History and architecture
The oldest part of the church dates from the second half of the 14th century, and the construction of the relatively large church must be seen in connection with the economically very important medieval herring-trade and the Scania Market, in which Falsterbo played a central role. The earliest church was a simple, undecorated brick building. The nave is the oldest part of the church. The present choir was added during the 15th century and at about the same time the presently visible vaulting was constructed. The tower, with its crow-stepped gables typical for medieval Danish churches (Scania only became Swedish in 1658), is probably also from the 1400s. A number of frescos which have been uncovered from 1953 onwards were probably also painted over during the reconstruction of the church during this time.
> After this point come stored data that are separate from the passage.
When YCo2B2 (I4/mmm) is calculated with r²SCAN, the spin polarisation of the current, negative for the minority spin is 0.00 %, the lowest plasma frequency of any direction is 3.90 eV, the highest plasma frequency of any direction is 5.07 eV, the resistivity times mean free path is 14.3 10⁻¹⁶ Ω m², the resistivity times mean free path, along the best axis is 10.0 10⁻¹⁶ Ω m² and the resistivity times mean free path, along the worst axis is 18.2 10⁻¹⁶ Ω m².
When Y4TeSe3 (P63/mmc) is calculated with r²SCAN, the spin polarisation of the current, negative for the minority spin is 0.00 %, the lowest plasma frequency of any direction is 1.93 eV, the highest plasma frequency of any direction is 2.95 eV, the resistivity times mean free path is 32.0 10⁻¹⁶ Ω m², the resistivity times mean free path, along the best axis is 26.9 10⁻¹⁶ Ω m² and the resistivity times mean free path, along the worst axis is 50.9 10⁻¹⁶ Ω m².
When Sc2CoAl8 (P4/mmm) is calculated with r²SCAN, the spin polarisation of the current, negative for the minority spin is 0.00 %, the lowest plasma frequency of any direction is 2.82 eV, the highest plasma frequency of any direction is 4.88 eV, the resistivity times mean free path is 17.4 10⁻¹⁶ Ω m², the resistivity times mean free path, along the best axis is 14.1 10⁻¹⁶ Ω m² and the resistivity times mean free path, along the worst axis is 32.5 10⁻¹⁶ Ω m².
We ran r²SCAN on NaHf3N4 (P63/mmc) and found that its spin polarisation of the current, negative for the minority spin is 0.00 %, its lowest plasma frequency of any direction is 0.75 eV, its highest plasma frequency of any direction is 4.07 eV, its resistivity times mean free path is 26.1 10⁻¹⁶ Ω m², its resistivity times mean free path, along the best axis is 17.7 10⁻¹⁶ Ω m² and its resistivity times mean free path, along the worst axis is 520.1 10⁻¹⁶ Ω m².
When Ta2SiC (P63/mmc) is calculated with r²SCAN, the spin polarisation of the current, negative for the minority spin is 0.00 %, the lowest plasma frequency of any direction is 4.12 eV, the highest plasma frequency of any direction is 5.38 eV, the resistivity times mean free path is 15.5 10⁻¹⁶ Ω m², the resistivity times mean free path, along the best axis is 11.8 10⁻¹⁶ Ω m² and the resistivity times mean free path, along the worst axis is 18.4 10⁻¹⁶ Ω m².
When WC-type ZrSe (P-6m2) is calculated with r²SCAN, the spin polarisation of the current, negative for the minority spin is 0.00 %, the lowest plasma frequency of any direction is 1.00 eV, the highest plasma frequency of any direction is 1.21 eV, the resistivity times mean free path is 172.9 10⁻¹⁶ Ω m², the resistivity times mean free path, along the best axis is 154.4 10⁻¹⁶ Ω m² and the resistivity times mean free path, along the worst axis is 183.9 10⁻¹⁶ Ω m².
We ran r²SCAN on FeB-type HfSi (Pnma) and found that its spin polarisation of the current, negative for the minority spin is 0.00 %, its lowest plasma frequency of any direction is 2.85 eV, its highest plasma frequency of any direction is 3.06 eV, its resistivity times mean free path is 32.2 10⁻¹⁶ Ω m², its resistivity times mean free path, along the best axis is 29.3 10⁻¹⁶ Ω m² and its resistivity times mean free path, along the worst axis is 35.2 10⁻¹⁶ Ω m².
We ran r2SCAN+rVV10 on Sr2Pd (Pnma) and found that its spin polarisation of the current, negative for the minority spin is 0.00 %, its root-mean-square Fermi velocity is 3.94 10⁵ m/s, its lowest plasma frequency of any direction is 1.95 eV, its resistivity times mean free path is 44.8 10⁻¹⁶ Ω m², its resistivity times mean free path, along the best axis is 38.1 10⁻¹⁶ Ω m² and its resistivity times mean free path, along the worst axis is 54.8 10⁻¹⁶ Ω m².
When Li2YTa2O7 (I4/mmm) is calculated with r²SCAN, the spin polarisation of the current, negative for the minority spin is 0.00 %, the lowest plasma frequency of any direction is 0.13 eV, the highest plasma frequency of any direction is 3.43 eV, the resistivity times mean free path is 38.8 10⁻¹⁶ Ω m², the resistivity times mean free path, along the best axis is 25.9 10⁻¹⁶ Ω m² and the root-mean-square Fermi velocity is 6.19 10⁵ m/s.
When YNb2Al4 (I4/mmm) is calculated with r²SCAN, the spin polarisation of the current, negative for the minority spin is 0.00 %, the lowest plasma frequency of any direction is 3.42 eV, the highest plasma frequency of any direction is 4.18 eV, the resistivity times mean free path is 18.5 10⁻¹⁶ Ω m², the resistivity times mean free path, along the best axis is 14.2 10⁻¹⁶ Ω m² and the resistivity times mean free path, along the worst axis is 21.9 10⁻¹⁶ Ω m².
When Ir2InB2 (Cmmm) is calculated with r²SCAN, the spin polarisation of the current, negative for the minority spin is 0.00 %, the lowest plasma frequency of any direction is 4.60 eV, the highest plasma frequency of any direction is 6.91 eV, the resistivity times mean free path is 12.0 10⁻¹⁶ Ω m², the resistivity times mean free path, along the best axis is 8.6 10⁻¹⁶ Ω m² and the resistivity times mean free path, along the worst axis is 17.7 10⁻¹⁶ Ω m².
When AuTe2I (Pmma) is calculated with r2SCAN+rVV10, the spin polarisation of the current, negative for the minority spin is 0.00 %, the root-mean-square Fermi velocity is 3.74 10⁵ m/s, the lowest plasma frequency of any direction is 0.58 eV, the resistivity times mean free path is 228.7 10⁻¹⁶ Ω m², the resistivity times mean free path, along the best axis is 137.7 10⁻¹⁶ Ω m² and the resistivity times mean free path, along the worst axis is 519.9 10⁻¹⁶ Ω m².
When MgAg2In (Fm-3m) is calculated with r²SCAN, the spin polarisation of the current, negative for the minority spin is 0.00 %, the lowest plasma frequency of any direction is 7.84 eV, the highest plasma frequency of any direction is 7.84 eV, the resistivity times mean free path is 12.0 10⁻¹⁶ Ω m², the resistivity times mean free path, along the best axis is 12.0 10⁻¹⁶ Ω m² and the resistivity times mean free path, along the worst axis is 12.0 10⁻¹⁶ Ω m².
When L12 TiIr3 is calculated with r²SCAN, the spin polarisation of the current, negative for the minority spin is 0.00 %, the lowest plasma frequency of any direction is 5.88 eV, the highest plasma frequency of any direction is 5.88 eV, the resistivity times mean free path is 8.1 10⁻¹⁶ Ω m², the resistivity times mean free path, along the best axis is 8.1 10⁻¹⁶ Ω m² and the resistivity times mean free path, along the worst axis is 8.1 10⁻¹⁶ Ω m².
We ran r²SCAN on NbMoB (Cmcm) and found that its spin polarisation of the current, negative for the minority spin is 0.00 %, its lowest plasma frequency of any direction is 4.37 eV, its highest plasma frequency of any direction is 4.64 eV, its resistivity times mean free path is 13.5 10⁻¹⁶ Ω m², its resistivity times mean free path, along the best axis is 13.1 10⁻¹⁶ Ω m² and its resistivity times mean free path, along the worst axis is 14.4 10⁻¹⁶ Ω m².
When LaThPb6 (P4/mmm) is calculated with r²SCAN, the spin polarisation of the current, negative for the minority spin is 0.00 %, the lowest plasma frequency of any direction is 5.59 eV, the highest plasma frequency of any direction is 5.82 eV, the resistivity times mean free path is 12.3 10⁻¹⁶ Ω m², the resistivity times mean free path, along the best axis is 11.8 10⁻¹⁶ Ω m² and the resistivity times mean free path, along the worst axis is 13.2 10⁻¹⁶ Ω m².
We ran r²SCAN on Ag3In2 (P-3m1) and found that its spin polarisation of the current, negative for the minority spin is 0.00 %, its lowest plasma frequency of any direction is 6.30 eV, its highest plasma frequency of any direction is 6.59 eV, its resistivity times mean free path is 13.9 10⁻¹⁶ Ω m², its resistivity times mean free path, along the best axis is 13.7 10⁻¹⁶ Ω m² and its resistivity times mean free path, along the worst axis is 14.5 10⁻¹⁶ Ω m².
When ZrAl4C4 (P-3m1) is calculated with r²SCAN, the spin polarisation of the current, negative for the minority spin is 0.00 %, the lowest plasma frequency of any direction is 0.40 eV, the highest plasma frequency of any direction is 0.84 eV, the resistivity times mean free path is 204.3 10⁻¹⁶ Ω m², the resistivity times mean free path, along the best axis is 159.9 10⁻¹⁶ Ω m² and the resistivity times mean free path, along the worst axis is 459.3 10⁻¹⁶ Ω m².
When Y2Cu2Sn (P4/mbm) is calculated with r²SCAN, the spin polarisation of the current, negative for the minority spin is 0.00 %, the lowest plasma frequency of any direction is 2.80 eV, the highest plasma frequency of any direction is 5.53 eV, the resistivity times mean free path is 17.4 10⁻¹⁶ Ω m², the resistivity times mean free path, along the best axis is 9.7 10⁻¹⁶ Ω m² and the resistivity times mean free path, along the worst axis is 28.8 10⁻¹⁶ Ω m².
When CsRh2As2 (I4/mmm) is calculated with r2SCAN+rVV10, the spin polarisation of the current, negative for the minority spin is 0.00 %, the root-mean-square Fermi velocity is 5.98 10⁵ m/s, the lowest plasma frequency of any direction is 1.45 eV, the resistivity times mean free path is 27.0 10⁻¹⁶ Ω m², the resistivity times mean free path, along the best axis is 19.3 10⁻¹⁶ Ω m² and the resistivity times mean free path, along the worst axis is 137.1 10⁻¹⁶ Ω m².
When Ti4Ta3Ni (Im-3m) is calculated with r²SCAN, the spin polarisation of the current, negative for the minority spin is 0.00 %, the lowest plasma frequency of any direction is 5.21 eV, the highest plasma frequency of any direction is 5.21 eV, the resistivity times mean free path is 7.1 10⁻¹⁶ Ω m², the resistivity times mean free path, along the best axis is 7.1 10⁻¹⁶ Ω m² and the resistivity times mean free path, along the worst axis is 7.1 10⁻¹⁶ Ω m².
We ran r²SCAN on Sc3TiNi4 (P4/mmm) and found that its spin polarisation of the current, negative for the minority spin is 0.00 %, its lowest plasma frequency of any direction is 2.88 eV, its highest plasma frequency of any direction is 5.43 eV, its resistivity times mean free path is 10.3 10⁻¹⁶ Ω m², its resistivity times mean free path, along the best axis is 8.1 10⁻¹⁶ Ω m² and its resistivity times mean free path, along the worst axis is 23.4 10⁻¹⁶ Ω m².
We ran r²SCAN on MgPd3Sn (C2/c) and found that its spin polarisation of the current, negative for the minority spin is 0.00 %, its lowest plasma frequency of any direction is 4.70 eV, its highest plasma frequency of any direction is 7.00 eV, its resistivity times mean free path is 11.7 10⁻¹⁶ Ω m², its resistivity times mean free path, along the best axis is 8.9 10⁻¹⁶ Ω m² and its resistivity times mean free path, along the worst axis is 20.7 10⁻¹⁶ Ω m².
When SrRh2 (Fd-3m) is calculated with r²SCAN, the spin polarisation of the current, negative for the minority spin is 38 %, the lowest plasma frequency of any direction is 4.38 eV, the highest plasma frequency of any direction is 4.38 eV, the resistivity times mean free path is 13.3 10⁻¹⁶ Ω m², the resistivity times mean free path, along the best axis is 13.3 10⁻¹⁶ Ω m² and the resistivity times mean free path, along the worst axis is 13.3 10⁻¹⁶ Ω m².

The church contains some noteworthy interior details. The main altar is from the second half of the 15th century and probably made by Hermen Rode or in his atelier. A smaller side-altar is from the same time period and likewise from northern Germany. There is also a sculpture depicting Saint Christopher made circa 1390, and attributed to Master Bertram. Two free-standing medieval Madonnas, one reputedly of French origin, can also be mentioned, as can a sculpture depicting a kneeling princess - the only remnant of a Saint George and the Dragon group, supposedly by master carver Henning Roleve, another northern German late Gothic sculptor. The sculpted baptismal font is the earliest piece in the church, dating from the 14th century.